> **What you need to do**
Make an exact copy of all the data.

> **Input data**
•••

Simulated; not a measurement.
{"material": "amorphous Al₀.₇Sc₀.₃O₁.₂₉N₀.₁₄ on GaN", "family": "amorphous insulators on GaN and silicon carbide", "design": {"channel": "GaN", "host": "Al", "guest": "Sc", "share": 0.3, "nitrogen": 0.1}, "what": "one periodic stack of amorphous Al₀.₇Sc₀.₃O₁.₂₉N₀.₁₄ and GaN(0001), with two interfaces", "formula": "Al35Ga120Sc15H18N128O72", "method": "Quenched from the melt with the learned potential PET-MAD, and partly relaxed in r²SCAN with the channel's inner planes held. The barriers use this stack's line-up, HSE06 edges for the channel, and dielectric-dependent PBE0 edges for the vibrating glass. The channel is two mirrored halves, whose backs are capped with hydrogen and face each other across a gap.", "check_against_measurements": {"summary": "Barriers for holes were compared with 18 photoemission values from three groups, mostly of simple oxides on GaN. A change of insulator within one group's values was 0.63 eV off, against 1.03 eV for predicting no change, but among the metal oxides alone it was hardly better than predicting no change. Barriers for electrons failed the same check (1.6 eV off, no better than no change), and oxynitrides, the interface's own dipole and the other properties are unchecked.", "properties": {"barrier for holes": {"bar": "missed, with an error in a change of 0.63 eV, where 0.5 was allowed and predicting no change gives 1.03", "least_change_taken_as_resolved": "0.65 eV"}}, "failed": {"barrier for electrons": "an error in a change of 1.63 eV, against a bar of 0.50 and 1.60 for predicting no change"}}, "known_limit": "Against 12 measured cases on GaN and SiC, ten of this method's conduction edges were within about 0.8 eV, as often high as low. MgO's was about 3 eV too low, and that of an oxide of Al and Ti 1.5 eV too high. 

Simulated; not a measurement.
{"title": "Co-reactant's ligand exchange, on hydroxylated hexagonal La₂O₃(0001), with 10.0 OH per nm²: first Hf(NEtMe)₄ binds at O–H and loses NEtMe as HNEtMe; and in this step H₂O replaces the grafted group's NEtMe with OH, releasing HNEtMe", "sort": "co-reactant's ligand exchange", "process": "Steps of this sort occur in a co-reactant's half-cycle of atomic layer deposition. These molecules and this surface are one of many combinations that were calculated for comparison, and need not be a working process.", "equation": "O–Hf(NEtMe)₃* + H₂O → O–Hf(NEtMe)₂(OH)* + HNEtMe", "notation": "A star marks what is bound to the surface. The atoms before a grafted atom count the surface's hydrogens that its ligands have taken, and it may be bonded to more. NEtMe is ethylmethylamido.", "surface": "hydroxylated hexagonal La₂O₃(0001), with 10.0 OH per nm², carrying the product of O–H* + Hf(NEtMe)₄ → O–Hf(NEtMe)₃* + HNEtMe. Its Hf atom is bonded to one O and one OH of the face's own", "molecules": ["Hf(NEtMe)₄, tetrakis(ethylmethylamido)hafnium (TEMAH)", "H₂O, water", "HNEtMe, ethylmethylamine"], "series": [{"series": "on several surfaces: first Hf(NEtMe)₄ binds at X–H and loses NEtMe as HNEtMe; and in this step H₂O replaces the grafted group's NEtMe with OH, releasing HNEtMe", "what_changes": "the surface", "here": "hydroxylated hexagonal La₂O₃(0001), with 10.0 OH per nm²"}, {"series": "on hydroxylated hexagonal La₂O₃(0001), with 10.0 OH per nm²: first M(NEtMe)₄ binds at O–H and loses NEtMe as HNEtMe; and in this step H₂O replaces the grafted group's NEtMe with OH, releasing HNEtMe", "what_changes": "the central atom M", "here": "Hf"}, {"series": "on hydroxylated hexagonal La₂O₃(0001), with 10.0 OH per nm²: first HfL₄ binds at O–H and loses L as HL; and in this step H₂O replaces the grafted group's L with OH, releasing HL", "what_changes": "the ligand L", "here": "NEtMe"}], "method": {"slab": "The slab was cut from the bulk crystal, with 2 layers of five planes, of which the lowest is held. Water was split on it, at places that were sought with the learned potential PET-MAD and ranked in r²SCAN+rVV10. Its top layer is an oxyhydroxide, with one OH in twelve buried. Its back is bare and relaxed. The cell has r²SCAN+rVV10's own lattice constants. The ending has many forms. This is the lowest that a search found in this cell, and an adsorbate may bring about a lower one. For this record DFT relaxed all but the 45 held atoms of the slab's 144 (HfLa₃₆C₉H₃₅N₃O₆₀), in a periodic cell of 11.79 by 11.79 Å at 120° (1.20 nm²) that is 30 Å high.", "dft": "Plane-wave PAW DFT in our DFT code, with a cutoff of 540 eV (around which the plane waves fade out), the Γ point alone, Gaussian smearing of 0.01 eV and a dipole correction. Each gas is one molecule in a box, at the same cutoff. Structures were converged on r²SCAN+rVV10's own forces, to 0.03 eV/Å unless a doubt says otherwise, by our optimiser, in which a learned potential only chooses the next point. Each energy is then a single point with a search for lower electronic states, magnetic ones included. The values in HSE06-D3(BJ), rev-vdW-DF2, RPBE and ωB97M-V are such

•••

> **Result of this exercise**
Simulated; not a measurement.
{"material": "amorphous Al₀.₇Sc₀.₃O₁.₂₉N₀.₁₄ on GaN", "family": "amorphous insulators on GaN and silicon carbide", "design": {"channel": "GaN", "host": "Al", "guest": "Sc", "share": 0.3, "nitrogen": 0.1}, "what": "one periodic stack of amorphous Al₀.₇Sc₀.₃O₁.₂₉N₀.₁₄ and GaN(0001), with two interfaces", "formula": "Al35Ga120Sc15H18N128O72", "method": "Quenched from the melt with the learned potential PET-MAD, and partly relaxed in r²SCAN with the channel's inner planes held. The barriers use this stack's line-up, HSE06 edges for the channel, and dielectric-dependent PBE0 edges for the vibrating glass. The channel is two mirrored halves, whose backs are capped with hydrogen and face each other across a gap.", "check_against_measurements": {"summary": "Barriers for holes were compared with 18 photoemission values from three groups, mostly of simple oxides on GaN. A change of insulator within one group's values was 0.63 eV off, against 1.03 eV for predicting no change, but among the metal oxides alone it was hardly better than predicting no change. Barriers for electrons failed the same check (1.6 eV off, no better than no change), and oxynitrides, the interface's own dipole and the other properties are unchecked.", "properties": {"barrier for holes": {"bar": "missed, with an error in a change of 0.63 eV, where 0.5 was allowed and predicting no change gives 1.03", "least_change_taken_as_resolved": "0.65 eV"}}, "failed": {"barrier for electrons": "an error in a change of 1.63 eV, against a bar of 0.50 and 1.60 for predicting no change"}}, "known_limit": "Against 12 measured cases on GaN and SiC, ten of this method's conduction edges were within about 0.8 eV, as often high as low. MgO's was about 3 eV too low, and that of an oxide of Al and Ti 1.5 eV too high. 

Simulated; not a measurement.
{"title": "Co-reactant's ligand exchange, on hydroxylated hexagonal La₂O₃(0001), with 10.0 OH per nm²: first Hf(NEtMe)₄ binds at O–H and loses NEtMe as HNEtMe; and in this step H₂O replaces the grafted group's NEtMe with OH, releasing HNEtMe", "sort": "co-reactant's ligand exchange", "process": "Steps of this sort occur in a co-reactant's half-cycle of atomic layer deposition. These molecules and this surface are one of many combinations that were calculated for comparison, and need not be a working process.", "equation": "O–Hf(NEtMe)₃* + H₂O → O–Hf(NEtMe)₂(OH)* + HNEtMe", "notation": "A star marks what is bound to the surface. The atoms before a grafted atom count the surface's hydrogens that its ligands have taken, and it may be bonded to more. NEtMe is ethylmethylamido.", "surface": "hydroxylated hexagonal La₂O₃(0001), with 10.0 OH per nm², carrying the product of O–H* + Hf(NEtMe)₄ → O–Hf(NEtMe)₃* + HNEtMe. Its Hf atom is bonded to one O and one OH of the face's own", "molecules": ["Hf(NEtMe)₄, tetrakis(ethylmethylamido)hafnium (TEMAH)", "H₂O, water", "HNEtMe, ethylmethylamine"], "series": [{"series": "on several surfaces: first Hf(NEtMe)₄ binds at X–H and loses NEtMe as HNEtMe; and in this step H₂O replaces the grafted group's NEtMe with OH, releasing HNEtMe", "what_changes": "the surface", "here": "hydroxylated hexagonal La₂O₃(0001), with 10.0 OH per nm²"}, {"series": "on hydroxylated hexagonal La₂O₃(0001), with 10.0 OH per nm²: first M(NEtMe)₄ binds at O–H and loses NEtMe as HNEtMe; and in this step H₂O replaces the grafted group's NEtMe with OH, releasing HNEtMe", "what_changes": "the central atom M", "here": "Hf"}, {"series": "on hydroxylated hexagonal La₂O₃(0001), with 10.0 OH per nm²: first HfL₄ binds at O–H and loses L as HL; and in this step H₂O replaces the grafted group's L with OH, releasing HL", "what_changes": "the ligand L", "here": "NEtMe"}], "method": {"slab": "The slab was cut from the bulk crystal, with 2 layers of five planes, of which the lowest is held. Water was split on it, at places that were sought with the learned potential PET-MAD and ranked in r²SCAN+rVV10. Its top layer is an oxyhydroxide, with one OH in twelve buried. Its back is bare and relaxed. The cell has r²SCAN+rVV10's own lattice constants. The ending has many forms. This is the lowest that a search found in this cell, and an adsorbate may bring about a lower one. For this record DFT relaxed all but the 45 held atoms of the slab's 144 (HfLa₃₆C₉H₃₅N₃O₆₀), in a periodic cell of 11.79 by 11.79 Å at 120° (1.20 nm²) that is 30 Å high.", "dft": "Plane-wave PAW DFT in our DFT code, with a cutoff of 540 eV (around which the plane waves fade out), the Γ point alone, Gaussian smearing of 0.01 eV and a dipole correction. Each gas is one molecule in a box, at the same cutoff. Structures were converged on r²SCAN+rVV10's own forces, to 0.03 eV/Å unless a doubt says otherwise, by our optimiser, in which a learned potential only chooses the next point. Each energy is then a single point with a search for lower electronic states, magnetic ones included. The values in HSE06-D3(BJ), rev-vdW-DF2, RPBE and ωB97M-V are such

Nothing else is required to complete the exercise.